6.2 Cluster Analysis




In the previous section the trajectories from multiple simulations were counted as they passed over an arbitrary grid. Although very simple and computationally efficient, this method tends to obscure the individual flow patterns that could dominate during the simulation period. Another approach is to merge trajectories that are near each other and represent those groups, called clusters, by their mean trajectory. Differences between trajectories within a cluster are minimized while differences between clusters are maximized. Computationally, trajectories are combined until the total variance of the individual trajectories about their cluster mean starts to increase. This occurs when disparate clusters are combined. The clustering computation is described in more detail in the next section.

  1. Clustering requires a large number of single trajectory files which should have been created in the previous section. All trajectory input files need to be complete through the required duration. If these files are not already available, go back and complete that step. With the trajectory files completed for September 1983, open the Trajectory / Special Runs / Clustering Standard menu tab, which will open the main clustering menu.

  2. Several changes need to be made to the default settings. First change the hours to cluster from 36 to 48 which permits all or part of the trajectories to be compared to each other. Second, change the endpoints folder, using the browse button, from ../cluster/endpts to c:/hysplit4/working, the endpoints location from the previous section. Third, change the base file name from tdump to fdump to be consistent with previous calculation. The time interval and skip options are used to select a subset of endpoints or trajectories for analysis to speed up the clustering of a large number of trajectories.

  3. Just like with the frequency analysis, a file of file names for analysis must be created first by pressing the Make INFILE button. The INFILE contents can be manually edited to remove unwanted files prior to pressing the Run Cluster Analysis button which then shows the progress of the clustering.

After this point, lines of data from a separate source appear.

Task: estimate the DFT (PBEsol) result for Cu3 Nb1 Se1 Te3 [R3m, #160] (remark: without LO-TO splitting).
Answer: highest phonon wavenumber at q = 0 (without LO–TO splitting) 298 cm⁻¹

Task: estimate the DFT (r2SCAN) result for Au1 In2 [P4/mmm, #123] (lattice fixed to that of PdIn2).
Answer: density of states within about 0.2 eV of the Fermi energy 0.259 states/eV per atom, orientationally averaged unscreened plasma frequency 6.817 eV, bare in-plane plasma frequency ω_p,ab 7.343 eV, intraband plasma energy for polarisation parallel to the c axis 5.617 eV, (ρλ)_avg over directions 13.63 10⁻¹⁶ Ω m² and in-plane ρ_0 × λ (⊥ c) 12.02 10⁻¹⁶ Ω m²

Q: What does DFT (r2SCAN) give for As1 Ge1 Rh2 Y1 [I4mm, #107]?
A: The ΔH_f is -0.96 eV/atom.

Task: estimate the DFT (PBEsol) result for K2CdSnS4 [I-4].
Answer: lowest optical-branch frequency at the BZ center (negative for an imaginary mode) 53.93 cm⁻¹, direction-averaged optical dielectric constant 4.696, direction-averaged n(0) 2.167 and birefringence (n_e − n_o) -0.091

Q: What does DFT (r2SCAN) give for BaPdInAl2 [I4mm]?
A: The density of states within about 0.2 eV of the Fermi energy is 0.468 states/eV per atom, the orientationally averaged unscreened plasma frequency is 4.834 eV, the bare in-plane plasma frequency ω_p,ab is 5.065 eV, the intraband plasma energy for polarisation parallel to the c axis is 4.336 eV, the (ρλ)_avg over directions is 14.86 10⁻¹⁶ Ω m² and the in-plane ρ_0 × λ (⊥ c) is 13.21 10⁻¹⁶ Ω m².

Task: estimate the DFT (r2SCAN) result for TiTa2C3 [Immm] (on the lattice of HfTa2C3).
Answer: lowest optical-branch frequency at the BZ center (negative for an imaginary mode) 112.4 cm⁻¹

Task: estimate the DFT (PBEsol) result for ordered Pd4Te0.5S0.5 [P-4, #81] ((001)-plane biaxial strain: -1.6%).
Answer: average volume per atom 15.4 Å³/atom

Q: What does PBE0 give for H6 K1 Ru1 Y1 [F-43m, #216]?
A: The average volume per atom is 10.7 Å³/atom.

Task: estimate the PET-MAD-S 1.6 (machine-learned potential) result for Ca1 Pt2 Y1 [P4/mmm, #123].
Answer: lowest optical-branch frequency at the BZ center (negative for an imaginary mode) 69.15 cm⁻¹

Task: estimate the r2SCAN+D3(BJ) result for Cl5 Cs2 Nb1 O1 [I4mm, #107].
Answer: lowest optical-branch frequency at the BZ center (negative for an imaginary mode) 25.93 cm⁻¹, direction-averaged optical dielectric constant 2.895, direction-averaged n(0) 1.702 and birefringence (n_e − n_o) -0.069

Q: What does BEEF-vdW give for InAg2Bi [Pmmn] (remark: doubtful: it relaxed to a cell whose proportions differ from the given one's by over 8%)?
A: The ΔH_f is 0.07 eV/atom.

Q: What does SevenNet-0 (machine-learned potential) give for ordered In0.6Ga0.4As0.4P0.6 [R3m, #160]?
A: The C44 is 19.62 GPa, the Hill-averaged Poisson ratio is 0.317, the Vickers hardness H_V from an empirical formula is 3.306 GPa, the polycrystalline longitudinal sound velocity is 4.143 km/s, the polycrystalline transverse sound velocity is 2.146 km/s and the elastic Debye temperature θ_D is 243.4 K.

Q: What does DFT (PBEsol) give for Cu1 Pd1 Si2 [P4/mmm, #123] (remark: doubtful)?
A: The average band velocity magnitude at E_F is 7.700 10⁵ m/s.

Task: estimate the vdW-DF3-opt1 result for B1 P1 Si2 [I-42d, #122].
Answer: lowest optical-branch frequency at the BZ center (negative for an imaginary mode) 199.6 cm⁻¹

Task: estimate the mBEEF result for In4GaSb5 [Imm2] (remark: doubtful: it includes the strain energy of another functional's geometry).
Answer: ΔH_f -0.19 eV/atom

Task: estimate the MS-PBEl result for Bi2 Cl1 In1 Se1 Te3 [Cm, #8] (remark: doubtful: it includes the strain energy of another functional's geometry).
Answer: mixing enthalpy with respect to C2/m Bi2InSe4Cl and C2/m Bi2InTe4Cl 2.667 meV/atom

Q: What does PET-MAD-S 1.6 (machine-learned potential) give for ordered In0.8Al0.2Sb [I-4, #82]?
A: The ΔH_f is -0.24 eV/atom.

Q: What does DFT-LDA give for Nb6 W1 Zn1 [I4/mmm, #139]?
A: The density of states within about 0.2 eV of the Fermi energy is 1.103 states/eV per atom.

Q: What does DFT (PBEsol) give for NbZr2C [Cmcm] (+1% biaxial strain in the (010) plane)?
A: The density of states within about 0.2 eV of the Fermi energy is 0.884 states/eV per atom, the energy relative to the unstrained structure is 3.244 meV/atom and the ⟨σ_∥⟩ (tension positive) is 2.982 GPa.

Task: estimate the DFT (PBEsol) result for K4IClBr2 [I-4] (+2.25% biaxial strain in the (001) plane).
Answer: unit-cell parameter a 7.615 Å, calculated density 2.036 g cm⁻³, ⟨d_NN⟩ 3.100 Å, shortest center-to-vertex distance in the Br coordination polyhedron 3.147 Å and largest Br–ligand distance in the first coordination shell 3.179 Å

Q: What does MACE-MPA-0 (machine-learned potential) give for LaCoAl5 [P4/mmm] (at 1.5 GPa)?
A: The average volume per atom is 18.1 Å³/atom.

Q: What does hybrid DFT (HSE06) give for C2 Ge2 Sn1 [Imm2, #44]?
A: The density of states within about 0.2 eV of the Fermi energy is 0.119 states/eV per atom.

Q: What does DFT-LDA give for ordered PbGe0.5Sn0.5 [P3m1, #156]?
A: The average volume per atom is 32.1 Å³/atom.

Q: What does PBE0 give for trigonal silver fulminate (AgNCO) [R-3] (at 8 GPa)?
A: The calculated E_g is 5.08 eV.

Q: What does BEEF-vdW give for Re3 S5 Te1 [Cm, #8]?
A: The ΔH_f is -0.24 eV/atom.

Q: What does DFT (r2SCAN) give for Cd5 Hg1 Se2 Te4 [P3m1, #156]?
A: The ΔH_f is -0.55 eV/atom.

Task: estimate the HSE06+D3(BJ) result for InSbS3 [Cmc21] (on the lattice of InAsS3).
Answer: calculated E_g 0.92 eV

Q: What does hybrid DFT (HSE06) give for Cu2CdSnSeS3 [Cm]?
A: The electron effective mass is 0.14 m_e.

Q: What does hybrid DFT (HSE06) give for Ru3 W1 [Pmm2, #25]?
A: The density of states within about 0.2 eV of the Fermi energy is 0.656 states/eV per atom and the average band velocity magnitude at E_F is 5.514 10⁵ m/s.

Q: What does N12 give for Ba2MgIn3 [Cm]?
A: The density of states within about 0.2 eV of the Fermi energy is 0.567 states/eV per atom.

Task: estimate the DSH result for Al1 Ca1 H1 Sn1 [P3m1, #156].
Answer: calculated lowest direct bandgap 1.577 eV

Task: estimate the r2SCAN+rVV10 result for Hf1 Pt1 S5 Se1 Sn1 [P1, #1].
Answer: average volume per atom 22.7 Å³/atom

  4. When the clustering is complete, press the Display Total Spatial Variance button to display a graphic showing the change in the Total Spatial Variance (TSV) as the trajectories are merged into one cluster. Only the last 30 clusters are shown. In this particular case there is a large jump in TSV when going from 3 to 2 clusters, suggesting that perhaps 3, 4, or 5 clusters would be an appropriate solution. Another possibility is to use an objective percentage change criterion of either 20% or 30%.

  5. The third and last step of this process is to decide the final cluster number and enter that number, for this example 4 into the Number of Clusters text field. Then press the Run button to Assign Trajectories to Clusters. The final step would be to Display Means graphic. The individual trajectories in each cluster can also be displayed. As an exercise rerun this step, but using three clusters to illustrate which two clusters get merged into one cluster, clearly illustrating why three clusters is not the correct answer.

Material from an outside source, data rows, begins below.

Simulation summary

monoclinic ZnHg₂SeTe₂ in C2, monoclinic by DFT (r2SCAN) => atomic volume 29.4 Å3/atom
L21 TiFe₂Al, neutral aluminum-site vacancy (V(Al)), 32-atom cell by DFT (r2SCAN) => mean density of states in a window of roughly ±0.4 eV centred on E_F 0.576 states/eV per atom, spin polarisation in the vicinity of the Fermi level -44.44 %, net spin magnetic moment per cell 11.18 μB, highest spin moment of any atom 1.986 μB
alpha-WO₃ in P4/ncc, tetragonal, substitutional aluminum on the tungsten site (Al(W)), 1 in 8 by hybrid DFT (HSE06) (remark: doubtful) => theoretical max. energy gap near E_F 0.577 eV [observed: undoped WO3 (monoclinic, P21/c): band gap = 2.8 eV]
orthorhombic CuAsSe₂ in Pna2₁, orthorhombic by PET-OMAD-S (machine-learned potential) (remark: doubtful: it relaxed to a cell whose proportions differ from the given one's by over 8%) => atomic volume 21.9 Å3/atom
pavonite (AgBi₃S₅), substitutional antimony on the bismuth site (Sb(Bi)) (site 1 of 3), 1 in 18 by revTPSS (remark: doubtful: it includes the strain energy of another functional's geometry) => energy of substitution 0.40 eV
cubic Cs₂NaTiCl₆ in Fm3̄m, cubic by PBEsol+DMFT => maximum long-time d-shell magnetic moment in the paramagnetic phase 0.995 μB, highest instantaneous on-site magnetic moment of the d electrons 1.377 μB
perovskite CaSnO₃, (100) face, 5.7 Å film by HISS+SOC => theoretical band gap 4.39 eV [observed: bulk CaSnO3 (Pnma): band gap = 4.6 eV (powder, diffuse reflectance)]
tetragonal Ti₂NbCN₂ in I4/mmm, tetragonal, neutral carbon interstitial (Cᵢ), 30-atom cell by rev-vdW-DF2 => mean density of states in a window of roughly ±0.4 eV centred on E_F 0.357 states/eV per atom
MgAu2Ga in P63/mmc, In substituting for Ga, 1 in 8 by r²SCAN+D3(BJ)+SOC => mean density of states in a window of roughly ±0.4 eV centred on E_F 0.208 states/eV per atom
rhombohedral BaPdNiGa in R3m, rhombohedral, (112̄0) face, 6.4 Å film by vdW-DF-cx (remark: doubtful: it includes the strain energy of another functional's geometry) => E_surf 1.08 J m⁻²
tetragonal Fr₂SnI₄ in I4/mmm, tetragonal, (100) face, 9.2 Å film by r²SCAN+rVV10 => ionization energy 4.81 eV
ScPtAgIn, (110) slab, about 12 Å thick, with Hg for the outermost Ag by MS0 (remark: doubtful) => mean density of states in a window of roughly ±0.2 eV centred on E_F 0.447 states/eV per atom
tetragonal La₂Sc₄Ge₃O₂ in I4/mmm, tetragonal, (101) face, 4.2 Å film by DFT-LDA => mean density of states in a window of roughly ±0.2 eV centred on E_F 0.911 states/eV per atom
triclinic NbSn₂PtTe₂Se₆ in P1̄, triclinic by SCAN (remark: doubtful: it includes the strain energy of another functional's geometry) => mixing energy relative to NbSn₂PtTe₈ and NbSn₂PtSe₈ in the P2/m structure 3.858 meV/atom
hexagonal Sc₁₀Ga₃As₃ in P6̄2m, hexagonal by optB88-vdW (remark: doubtful: the average over energy may be far from the value at the Fermi level itself, and can even change the other way) => mean density of states in a window of roughly ±0.4 eV centred on E_F 0.771 states/eV per atom
orthorhombic Ga₃PAsSb in Pmn2₁, orthorhombic, neutral arsenic antisite on the phosphorus site (As(P)), 24-atom cell by DFT (r2SCAN) => average outward displacement of the defect's nearest neighbors 0.063 angstrom, largest atomic shift in the host crystal 0.075 angstrom
monoclinic Pb₃CdSeTe₃ in Cm, monoclinic by HISS => theoretical band gap 1.12 eV
orthorhombic Pt₂PdB in Cmcm, orthorhombic, (100) face, 6.7 Å film by hybrid DFT (HSE06) => theoretical band gap 0.00 eV
triclinic ZrBr₂I₂ in P1̄, triclinic, substitutional titanium on the zirconium site (Ti(Zr)), 1 in 6 by DFT-LDA => theoretical max. energy gap near E_F 1.214 eV, theoretical energy gap between occupied and unoccupied states 1.214 eV
orthorhombic SrPtCuAl₅ in Imm2, orthorhombic, (010) face, 10.9 Å film by DFT (PBEsol) => E_surf 1.35 J m⁻²
tetragonal K₂CdGeO₄ in I4̄, tetragonal by DFT (PBEsol) => ΔE_f -1.63 eV/atom
SrMgPtGa2 in Imm2 by MACE-MPA-0 (machine-learned potential) => bulk modulus K 51 GPa
rhombohedral MgSnF₆ in R3̄, rhombohedral, (112̄0) face, 13.3 Å film by DFT (r2SCAN) => E_surf 0.85 J m⁻²
hexagonal CrRhAs in P6̄2m, hexagonal, (101̄0) face, 5.5 Å film by DFT (r2SCAN) (remark: not the ground state) => E_surf 1.50 J m⁻²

  6. All the intermediate clustering files and graphical results are saved in the \cluster\working directory. For instance, the step that assigns the cluster number to individual trajectories is written to a file called CLUSLIST_{x}, where x is the final cluster number. This file can be used as input for other post-processing trajectory applications.

In summary the clustering results shown here for September 1983 present a more nuanced view of the probability of conducting a successful experiment: a 38% chance of simple west to east transport (Cluster #3) through the center of the sampling network.